Should we care about the Harvey Weinstein scandal?

My first response to that question is no.  I'm sick of it splattered all over the news and at least NPR doesn't put it at the top of their news.  (I spent 8 hours in the car driving to Macon Thursday and back Friday and that meant listening to a lot of radio). I'm sick of his ugly face and the ugly stories of misused power and money, that he ran off to Europe after being fired and is facing arrests for rape, that Hollywood types knew about it for years and made awkward, unfunny jokes about it, and that these same people are so hypocritical about what they tolerate and don't tolerate based on politics (which almost always in embedded in pro-life and supposed control of women over their bodies).

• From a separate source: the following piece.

First-principles data

When Fe3Ag3Au2 in P4/mmm, No. 123 (double counting: fixed, bands: r2scan, kelvin: 600) is calculated with r2SCAN+DMFT at 600 K with a fixed double counting, paramagnetic, with an assumed rate for phonons, the paramagnetic-state electrical resistivity at 600 K from dynamical mean-field theory is 61 uOhm cm and the DMFT thermopower in the paramagnetic state at 600 K is 0.0 μV/K. When Mg2MnPd3Te3 in Imm2, No. 44 (double counting: fixed, bands: r2scan, kelvin: 600) is calculated with r2SCAN+DMFT at 600 K with no U on the anions and a fixed double counting, paramagnetic, with an assumed rate for phonons (remark: with mostly assumed scattering), the paramagnetic-state electrical resistivity at 600 K from dynamical mean-field theory is 1172 uOhm cm and the DMFT thermopower in the paramagnetic state at 600 K is 73 μV/K. We ran PBEsol+DMFT at 600 K, paramagnetic, with an assumed rate for phonons on V4O5 in I4/m (double counting: following, bands: pbesol, kelvin: 600) and found that its paramagnetic-state electrical resistivity at 600 K from dynamical mean-field theory is 314 uOhm cm and its DMFT thermopower in the paramagnetic state at 600 K is 43 μV/K. When TiMnGe in P-62m, No. 189 (double counting: fixed, bands: r2scan, kelvin: 600) is calculated with r2SCAN+DMFT at 600 K with a fixed double counting, paramagnetic, with an assumed rate for phonons (remark: with mostly assumed scattering), the paramagnetic-state electrical resistivity at 600 K from dynamical mean-field theory is 192 uOhm cm and the DMFT thermopower in the paramagnetic state at 600 K is -16 μV/K. When MnGe5Te6Se in R3m, No. 160 (u: 8.5, double counting: fixed, bands: r2scan, kelvin: 600) is calculated with r2SCAN+DMFT at 600 K with U = 8.5 eV and a fixed double counting, paramagnetic, with an assumed rate for phonons (remark: with mostly assumed scattering), the paramagnetic-state electrical resistivity at 600 K from dynamical mean-field theory is 172 uOhm cm and the DMFT thermopower in the paramagnetic state at 600 K is 25 μV/K. We ran r2SCAN+DMFT at 600 K, paramagnetic, with an assumed rate for phonons on spinel LiV2O4 (double counting: following, bands: r2scan, kelvin: 600) and found that its paramagnetic-state electrical resistivity at 600 K from dynamical mean-field theory is 367 uOhm cm. When LiMn3Ge2Te6 in C2/m (double counting: following, bands: r2scan, kelvin: 600) is calculated with r2SCAN+DMFT at 600 K, paramagnetic, with an assumed rate for phonons, the paramagnetic-state electrical resistivity at 600 K from dynamical mean-field theory is 237 uOhm cm and the DMFT thermopower in the paramagnetic state at 600 K is 24 μV/K. When orthorhombic perovskite SrRuO3 (double counting: fixed, bands: r2scan, kelvin: 600) is calculated with r2SCAN+DMFT at 600 K with a fixed double counting, paramagnetic, with an assumed rate for phonons, the paramagnetic-state electrical resistivity at 600 K from dynamical mean-field theory is 191 uOhm cm. We ran r2SCAN+DMFT at 600 K with J = 1.2 eV and a fixed double counting, paramagnetic, with an assumed rate for phonons on L12 CoPt3 (j: 1.2, double counting: fixed, bands: r2scan, kelvin: 600) (remark: with mostly assumed scattering) and found that its paramagnetic-state electrical resistivity at 600 K from dynamical mean-field theory is 32 uOhm cm and its DMFT thermopower in the paramagnetic state at 600 K is 4 μV/K. We ran r2SCAN+DMFT at 600 K with J = 1.1 eV and a fixed double counting, paramagnetic, with an assumed rate for phonons on SrMn2GaAs3 in R3m, No. 160 (j: 1.1, double counting: fixed, bands: r2scan, kelvin: 600) (remark: with mostly assumed scattering) and found that its paramagnetic-state electrical resistivity at 600 K from dynamical mean-field theory is 693 uOhm cm. We ran r2SCAN+DMFT at 600 K with J = 1 eV and a fixed double counting, paramagnetic, with an assumed rate for phonons on MnFe3Si4 in R3, No. 146 (j: 1.0, double counting: fixed, bands: r2scan, kelvin: 600) and found that its paramagnetic-state electrical resistivity at 600 K from dynamical mean-field theory is 337 uOhm cm. We ran r2SCAN+DMFT at 600 K with J = 0.95 eV and a fixed double counting, paramagnetic, with an assumed rate for phonons on Fe2VSi in Fm-3m (j: 0.95, double counting: fixed, bands: r2scan, kelvin: 600) and found that its paramagnetic-state electrical resistivity at 600 K from dynamical mean-field theory is 122 uOhm cm. When KFe2P2 in I4/mmm, No. 139 (j: 1.2, double counting: fixed, bands: r2scan, kelvin: 600) is calculated with r2SCAN+DMFT at 600 K with J = 1.2 eV and a fixed double counting, paramagnetic, with an assumed rate for phonons, the paramagnetic-state electrical resistivity at 600 K from dynamical mean-field theory is 224 uOhm cm. We ran r2SCAN+DMFT at 600 K, paramagnetic, with an assumed rate for phonons on NaRuO2 in Fd-3m, No. 227 (double counting: following, bands: r2scan, kelvin: 600) and found that its paramagnetic-state electrical resistivity at 600 K from dynamical mean-field theory is 1142 uOhm cm. When CuNi2O4 in Fd-3m (double counting: fixed, bands: r2scan, kelvin: 600) is calculated with r2SCAN+DMFT at 600 K with a fixed double counting, paramagnetic, with an assumed rate for phonons, the paramagnetic-state electrical resistivity at 600 K from dynamical mean-field theory is 169 uOhm cm. We ran r2SCAN+DMFT at 600 K with a fixed double counting, paramagnetic, with an assumed rate for phonons on Ba3Ti3H2O7 in P4/mmm, No. 123 (double counting: fixed, bands: r2scan, kelvin: 600) (remark: with mostly assumed scattering) and found that its paramagnetic-state electrical resistivity at 600 K from dynamical mean-field theory is 223 uOhm cm. When Fe3Co2NiSi2 in P-4m2 (double counting: fixed, bands: pbesol, kelvin: 600) is calculated with PBEsol+DMFT at 600 K with a fixed double counting, paramagnetic, with an assumed rate for phonons, the paramagnetic-state electrical resistivity at 600 K from dynamical mean-field theory is 162 uOhm cm and the DMFT thermopower in the paramagnetic state at 600 K is -27 μV/K.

Not to blame the victims, because some were young and naive and misunderstood the sinful culture, and I have no doubt they are telling the truth, but . . . some of these women should have said "the heck with my making millions on my next movie, I'm speaking out." Some seems to be speaking out now that they are either older, more established, rich,  can't get parts because of fading beauty, or, as in Gwyneth Paltrow's case, have hacked everyone off with her own brand of self-righteousness. There is no self-righteous like wealthy white liberal self-righteousness.  The Pharisees had nothing on these folks.  I also find it hard to feel sorry for a women who makes money posing in the nude or acting in the nude and who says she has been objectified by others.  We have a free society.  These women were not kidnapped at ten and sold into the sex trade.  They chose to go into the industry.  That is no excuse for Weinstein, who is twenty kinds of creepy.

All that said, I don't want to sound like I am                                                                                                                                                                                                                                                                                        blaming the victim, only wondering what took them so long, but I do think a part of us should care about this mess.  For one, we consume these films, and maybe we should recognize the pit from which they come.  Second, this kind of evil exists outside of Hollywood (just less funded and less beautiful) and I'm probably more concerned for the fast food worker trying to help her family stay together who is harassed or mistreated by a boss than a multi-millionaire actress.  Third, perhaps we can be more aware of all abuses of power, even those we feel and see every day.